■ **YOUR ASSIGNMENT**
Please count the lines below that contain the word "elastic", and reply with that number alone.

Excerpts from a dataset
"""

DFT results

C49 ZrSi2, -3% uniaxial deformation along [100]
functional: PBEsol
electronic DOS in a window of about ±0.2 eV centered on the Fermi energy: 0.211 states/eV per atom
elastic strain energy: 9.566 meV per atom
uniaxial stress (tension positive): -6.261 GPa

cubic TiCu2Al (Fm-3m, no. 225), biaxially strained by +2% in the (110) plane
functional: LDA
remark: without LO-TO splitting
maximum zone-center phonon frequency (no LO-TO splitting): 307 cm-1

β-Mg2V2O7, biaxially strained by -1% in the (010) plane
functional: PBEsol
computed lowest direct bandgap: 2.769 eV

NaSrCaInBr6 (R3), on the lattice of NaCaCdInBr6
functional: PBEsol
static ε_r: 8

tetragonal YSc3In4 (I4/mmm, no. 139)
functional: PBEsol
lowest zone-center optical phonon frequency (negative if imaginary): 37.56 cm-1

rhombohedral B7P2N3Sb2 (R3m, no. 160)
functional: PET-MAD-S 1.6 (machine-learned potential)
atomic volume: 11 Å3/atom

trigonal GeBi4STe6 (P-3m1, no. 164)
functional: LDA
formation energy: -0.2 eV atom⁻¹

trigonal BiAgSeS (P3m1, no. 156)
functional: r2SCAN
remark: without LO-TO splitting
maximum zone-center phonon frequency (no LO-TO splitting): 287 cm-1

monoclinic In2PbBr2I2 (C2/m, no. 12), +2.4% biaxial strain parallel to (100), zero out-of-plane strain
functional: r2SCAN
mean nearest-neighbor separation: 3.204 Å
minimum distance from Pb to its nearest neighbors: 3.080 Å
largest Pb–ligand distance in the first coordination shell: 3.260 Å

rock-salt InN
functional: PBEsol
atomic volume: 13 Å3/atom
observed: InN (P63mc): volume 15.39 Å³/atom (diffraction)

2H-CuGaO2
functional: r2SCAN
G_H: 66.13 GPa
aggregate Young's modulus Y (VRH): 176.3 GPa
relative energy E_rel (reference: R-3m structure): -0.06 meV per atom
Hill-averaged Poisson ratio: 0.333
longitudinal sound speed in the polycrystalline material: 6.495 km/s

Ruddlesden-Popper Ba2ZrO4
functional: r2SCAN
remark: without LO-TO splitting
maximum zone-center phonon frequency (no LO-TO splitting): 533 cm-1

Nb3V2Cr (Cmmm), +2.4% biaxial strain in the (001) plane
functional: rMS-RPBEl
remark: doubtful: it relaxed to a cell whose proportions differ from the given one's by over 8%
electronic DOS in a window of about ±0.2 eV centered on the Fermi energy: 1.473 states/eV per atom
elastic strain energy: 12.58 meV per atom
mean in-plane normal stress in the tension-positive convention: 5.469 GPa

cubic HfAuZnIn (F-43m, no. 216)
functional: PBEsol
remark: doubtful: two programs disagree under PBEsol
λ_ep: 0.498

Ag2HgGeS4 (I-42m), -1% biaxial strain in the (001) plane
functional: HSE06
atomic volume: 23 Å3/atom

orthorhombic Rb3Ag2I5 (Immm, no. 71)
functional: r2SCAN
remark: without LO-TO splitting
maximum zone-center phonon frequency (no LO-TO splitting): 125 cm-1

orthorhombic La2AlZn (Cmmm, no. 65)
functional: r2SCAN
lattice parameter a: 5.280 Å
unit-cell parameter b: 5.284 Å
unit cell dimension c: 7.768 Å
crystal density: 5.673 g cm⁻³
mean nearest-neighbor separation: 3.269 Å
mean nearest-neighbour (NN) distance of zinc for a coordination number of 14: 3.486 Å

monoclinic In4N2PAs (Pm, no. 6), shear strain of +4.5% between the [010] and [001] directions
functional: MS-PBEl
electronic DOS in a window of about ±0.2 eV centered on the Fermi energy: 0.129 states/eV per atom

cubic MgTiCuZn (F-43m, no. 216)
functional: HSE06
remark: without LO-TO splitting
maximum zone-center phonon frequency (no LO-TO splitting): 286 cm-1

TaAu (P21/m), on the lattice of VAu
functional: PBEsol
remark: without LO-TO splitting
maximum zone-center phonon frequency (no LO-TO splitting): 236 cm-1

Rb2AuBr (Fm-3m)
functional: vdW-DF3-opt2
compression modulus: 17 GPa

Zr2SnS6 (P-3m1)
functional: HSE06
computed E_g: 1.7 eV

La2OS2 (P4/nmm)
functional: optB88-vdW
remark: doubtful: the gap is so narrow that the bands may be crossed or inverted
computed lowest direct bandgap: 0.094 eV

Ga2Al2As3Bi (R3m)
functional: PBEsol
atomic volume: 25 Å3/atom

Y2MnRe3Al4C2 (Fmmm)
functional: r2SCAN
net magnetization: 0.1 μB/atom

monoclinic GdVO4 (P2/c, no. 13), lattice fixed to that of GdTaO4
functional: r2SCAN
maximum site-projected spin moment: 6.940 μ_B

hexagonal ScZrNi4Ga2 (P-6m2, no. 187), lattice fixed to that of LaZrNi4Ga2
functional: HSE06
electronic DOS in a window of about ±0.2 eV centered on the Fermi energy: 0.566 states/eV per atom

monoclinic Au3Co2NiO6 (C2/m, no. 12)
functional: PBEsol
remark: not the ground state; doubtful: the cell and its end members may not have kept one structure
enthalpy of mixing ΔH_mix from the R-3m end members AuCoO2 and AuNiO2: -1.405 meV per atom

tetragonal IrPtSn4 (P4/mmm, no. 123)
functional: SCAN
electronic DOS in a window of about ±0.2 eV centered on the Fermi energy: 0.233 states/eV per atom

β-GaS (P63/mmc), +0.75% uniaxial strain along [0001]
functional: DD-r2SCANH
computed E_g: 2.8 eV
observed: unstrained GaS (P63/mmc): band gap 2.5 eV

tetragonal TaVSi2Sb2 (P4mm, no. 99)
functional: AM05
atomic volume: 17 Å3/atom

BaInBi (P3m1)
functional: PET-MAD-S 1.6 (machine-learned potential)
remark: without LO-TO splitting
maximum zone-center phonon frequency (no LO-TO splitting): 117 cm-1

"""

■ **WRITTEN RESPONSE**
2